Listening through recordings from previous decades, the production style of classical music has only very recently begun to change. The biggest differences over the years have been the improvement of recording technology which produced higher quality recordings. For the most part, producing classical music has been as much about capturing the space as the performance itself. However, when you look at the history of pop or rock music, the production quickly moved away from capturing a sonically accurate live performance recording, and instead creating a unique aural experience on record that, in some ways, intends to replicate the live image but utilizes recording techniques that isolate instruments and add an immediacy to the sonic landscape. Music listeners never think twice about this approach. You hear a band on record and when you see them live you usually never think about how different the sonic experience is. Whereas, with classical recordings, what you hear on the recording can sound almost identical to what you would hear live if you were to witness the performance in the same space.

The idea of creating a unique aural experience on record that differs from a live performance without changing the content of the music itself is an exciting notion both from the perspective of a composer and a producer. Instead of the recording acting as an archival document, it can become an expansion of the music itself. On record, you can provide a unique look into a piece of music that can’t be replicated live, especially in the present day where most people listen to music through headphones.

There is a growing trend among contemporary composers of creating works that ignore the arbitrary boundaries of genre. These works—such as Sarah Kirkland Snider’s Unremembered and Gemma Peacocke’s upcoming record, Waves & Lines—are ideal canvasses for modern production techniques, and a glimpse into what the future of contemporary classical production could be. The isolation and immediacy of the instruments in these recordings and the liberal exploration of the stereo field leaves behind the fixed spatial recordings of past classical recordings. Listeners are able to aurally navigate dense instrumental textures as if they were a part of the ensemble. The intimacy of this type of production also creates an emotional relationship to the music, much like the way a pop singer’s voice is recorded to hear every nuance of sound created. For as much as classical music harps on the emotion and drama embedded in works, it could benefit from this type of intimate production style.

My final installment in this series on the potential of the collaborative studio will offer up some suggestions for taking full advantage of your studio project and how to be a better collaborator with the rest of your production team. Every studio experience is a learning opportunity, and with the right positive mental attitude, everyone involved can benefit and learn in different ways.

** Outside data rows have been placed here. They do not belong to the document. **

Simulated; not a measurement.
{"formula": "Rb2Cr2TiSe6", "space_group": "C2/m", "property": "effective masses", "method": {"name": "r²SCAN+rVV10 without spin–orbit coupling or phonons, as the bare bands' conductivity masses, averaged over each edge's carriers at 300 K", "program": "The DFT code and BoltzTraP2 26.3.1", "known_error": "We have no test on magnets, whose masses depend strongly on the functional."}, "notes": ["A carrier's mass is the harmonic mean over directions.", "The distance to the next band is the least at one k-point, among the states within 0.1 eV of the edge.", "A density-of-states mass is that of one band with both spins which would hold as many carriers.", "The moments are held in their order, which a real crystal may have lost at 300 K. Another order, even of nearly the same energy, can halve or double a heavy mass.", "Coordinates of k are in the reciprocal axes of the conventional cell.", "The remaining notes are on the crystal's structure and ground state.", "Without a U, the gap in r²SCAN+rVV10 of a compound with moments on an open d shell can be several times too narrow.", "r²SCAN+rVV10 can choose the wrong magnetic order, or give one to a crystal that really has none."], "caution": "Some of these results are doubtful; see the notes after them.", "structure": {"cell": {"a": 6.401, "b": 11.102, "c": 8.275, "beta": 104.8}, "sites": [["Rb", "4g", 0, 0.1656, 0], ["Cr", "4h", 0, 0.3325, 0.5], ["Ti", "2c", 0, 0, 0.5], ["Se", "4i", 0.2802, 0, 0.3234], ["Se", "8j", 0.2275, 0.1663, 0.6764]], "relaxed_in": "r²SCAN+rVV10", "starting_structure": "a calculated one from the Alexandria database"}, "values": {"electron_mass_mₑ": 2.4, "electron_masses_by_direction_mₑ": {"along a": 1.7, "along b": 1.8, "normal to the ab plane": 12}, "electron_density_of_states_mass_mₑ": 4.7, "effective_density_of_conduction_states_at_300_K_per_cm3": 2.5e+20, "conduction_bottom_at": "zone-boundary point k = (0.5, 0.5, −0.5)", "distance_to_the_next_conduction_band_of_its_spin_eV": 0.01, "distance_to_the_conduction_bottom_of_the_other_spin_eV": 0.04, "hole_mass_mₑ": 0.98, "hole_masses_by_direction_mₑ": {"along a": 0.64, "along b": 0.68, "normal to the ab plane": 23}, "hole_density_of_states_mass_mₑ": 1.5, "effective_density_of_valence_states_at_300_K_per_cm3": 4.6e+19, "valence_top_at": "Γ", "distance_to_the_next_valence_band_of_its_spin_eV": 0.0, "distance_to_the_valence_top_of_the_other_spin_eV": 0.07}, "ground_state": {"method": "r²SCAN+rVV10", "program": "dft", "energy_above_hull_meV_per_atom": 14, "magnetic_order": "ferromagnetic", "kind_of_order_is_decided_in_this_method": false}, "notes_on_the_results": {"notes": ["HSE06 puts the conduction bottom at zone-boundary point k = (0, 1, 0), so the electrons' masses may differ from these.", "The gap of these bands, 0.72 eV, is well under HSE06's, 1.24, but HSE06 can overstate the gaps of such compounds, so either may be the nearer.", "The remaining notes are on the crystal's structure and ground state.", "The magnetic order is undecided, since the lowest states are too close to rank with confidence."]}, "run_times": {"this_property": ["r²SCAN+rVV10 single point with band energies, 5 runs (11 atoms, 144 k-points, spin-polarised): from 18 s (bands at 72 k-points) to 87 s (bands at 320 k-points) on 16 vCPUs, summing to 4.1 min.", "BoltzTraP2, band interpolation and Boltzmann transport (11 atoms, 10 bands, 588 irreducible k-points): 8 s on 4 vCPUs (Intel Xeon).", "Together these used 66 vCPU-minutes."]}}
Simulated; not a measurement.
{"formula": "Rb2PtF6", "space_group": "P-3m1", "property": "effective masses", "method": {"name": "r²SCAN without spin–orbit coupling or phonons, as the bare bands' conductivity masses, averaged over each edge's carriers at 300 K", "program": "The DFT code and BoltzTraP2 26.3.1"}, "notes": ["A carrier's mass is the harmonic mean over directions.", "The distance to the next band is the least at one k-point, among the states within 0.1 eV of the edge.", "Spin–orbit coupling on its heavy atoms can change the masses markedly.", "Values are capped at 50 mₑ. A heavier mass is only rough, and the interpolation's noise can make it far too light.", "The remaining notes are on the crystal's structure and ground state.", "In our tests on compounds of Rh, Ir, Pd, Pt or Au with oxygen or a halogen, the gap in r²SCAN was typically 30 to 50% narrower than HSE06's, which may itself be too wide.", "With spin–orbit coupling a gap in r²SCAN is usually too narrow, so it needn't be nearer the real one than the gap without."], "caution": "Some of these results are doubtful; see the notes after them.", "structure": {"cell": {"a": 5.95, "c": 4.769}, "sites": [["Rb", "2d", "1/3", "2/3", 0.2891], ["Pt", "1a", 0, 0, 0], ["F", "6i", 0.1589, 0.8411, 0.7785]], "relaxed_in": "r²SCAN", "starting_structure": "a calculated one from the Materials Project"}, "values": {"electron_mass_mₑ": 5.7, "electron_masses_by_direction_mₑ": {"in the ab plane": 3.8, "along c": "over 50"}, "electron_density_of_states_mass_mₑ": 16, "effective_density_of_conduction_states_at_300_K_per_cm3": 1.6e+21, "conduction_bottom_at": "M", "distance_to_the_next_conduction_band_eV": 0.05, "hole_mass_mₑ": 11, "hole_masses_by_direction_mₑ": {"in the ab plane": 15, "along c": 6.8}, "hole_density_of_states_mass_mₑ": 21, "effective_density_of_valence_states_at_300_K_per_cm3": 2.4e+21, "valence_top_at": "H", "distance_to_the_next_valence_band_eV": 0.0}, "ground_state": {"method": "r²SCAN", "program": "dft", "energy_above_hull_meV_per_atom": 0, "magnetic_order": "none"}, "notes_on_the_results": {"notes": ["Electrons, whose edge lies at M: 3.84 mₑ in the ab plane and 340 along c, with a harmonic mean of 5.72. Their density-of-states mass, with all bands and valleys, is 16.2 mₑ. At the edge's own wavevector, the next band lies 0.29 eV higher. Among the states within 0.1 eV of the edge, that vertical distance falls to about 0.05 eV.", "HSE06 puts the valence top at M, so the holes' masses may differ from these."], "on_the_method": {"known_error": "We have no test on bands as narrow as its electrons' and holes', whose masses depend strongly on the functional, and whose real carriers often hop as small polarons."}}, "run_times": {"this_property": ["r²SCAN single point with band energies, 3 runs (9 atoms, 80 k-points): from 5 s (bands at 2 k-points) to 10 s (bands at 53 k-points) on 4 vCPUs (AMD EPYC), summing to 23 s.", "r²SCAN single point with band energies, 3 runs (9 atoms, 80 k-points): from 6 s (bands at 226 k-points) to 9 s (bands at 320 k-points) on 16 vCPUs (AMD EPYC), summing to 24 s.", "BoltzTraP2, band interpolation and Boltzmann transport (9 atoms, 5 bands, 287 irreducible k-points): 9 s on 4 vCPUs (AMD EPYC).", "Together these used 8.5 vCPU-minutes."]}}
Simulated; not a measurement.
{"formula": "CePd2Si", "space_group": "Pnma", "property": "altermagnetism and spin splitting", "method": {"name": "r²SCAN", "program": "dft", "known_error": "Its classing of a given order agreed with a second analysis for all 137 antiferromagnets in our tests, so it is as sure as the calculated order and structure."}, "notes": ["In the calculated order, spins are opposed in half of the Ce–Ce pairs at 3.87 Å and in all at 4.00 Å. The real crystal's pattern can be another.", "The remaining notes are on the crystal's structure and ground state.", "r²SCAN leaves the 4f electron of trivalent Ce at the Fermi level, which can make an insulator a metal. A partly filled 4f shell has several states in r²SCAN, and a calculation can end in one that is up to 0.1 eV per atom above the lowest.", "r²SCAN can give a metal moments that are too large, or that the real one lacks, and can choose the wrong order."], "caution": "Some of these results are doubtful; see the notes after them.", "values": {"is_altermagnet": false, "largest_spin_moment_within_a_sphere_μB": 0.92, "best_other_order_less_best_altermagnet_meV_per_magnetic_atom": -2.3}, "structure": {"cell": {"a": 7.673, "b": 6.84, "c": 5.704}, "sites": [["Ce", "4c", 0.0358, 0.25, 0.1506], ["Pd", "8d", 0.1718, 0.0511, 0.593], ["Si", "4c", 0.3736, 0.25, 0.8461]], "relaxed_in": "r²SCAN", "starting_structure": "a calculated one from the Materials Project"}, "ground_state": {"method": "r²SCAN", "program": "dft", "energy_above_hull_meV_per_atom": 0, "magnetic_order": "antiferromagnetic", "kind_of_order_is_decided_in_this_method": false}, "notes_on_the_results": {"notes": ["It isn't an altermagnet, since a translation takes one spin's atoms to the other's, which makes the two spins' bands the same at every k-point. Of the orders that were searched, the best altermagnet lies within 4 meV per Ce of it, which is too close to rank. That compares the best order of each sort on the structure and k-points of the search's rougher runs, and so leaves out what each gains by relaxing.", "The remaining notes are on the crystal's structure and ground state.", "The magnetic order is undecided, since the lowest states are too close to rank with confidence."]}}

The Collaborative Studio: A Look into the Process of Producing Non-Classical Music

My first venture into producing was with a Texas punk rock band whose main songwriter is one of my closest friends. The relationship we had was the perfect foundation for me to explore and sculpt my voice as a producer. I had done much work as a songwriter and a composer, but producing required me to give up creative control to respect someone else’s artistry. Not every project can be with your best friends, but it is important to create some sort of relationship with the artists you work with. Let them know that you are as invested as they are in their work.

When I sign on to a non-classical project as the producer, it is important for me to know how involved the artist wants me to be. Each project requires a different process based on what the artist is comfortable with or what they are hoping to achieve. Often I’ll try to be as involved in the pre-production process as I am in the studio. What this means is that before a band or artist enters the studio to record I am collaborating with them, helping them to mold the material that they have into the best possible version of itself. My background as a songwriter makes me an effective collaborator early on in the process, and these qualities are further augmented by the knowledge and skills I gained through my formal education as a musician.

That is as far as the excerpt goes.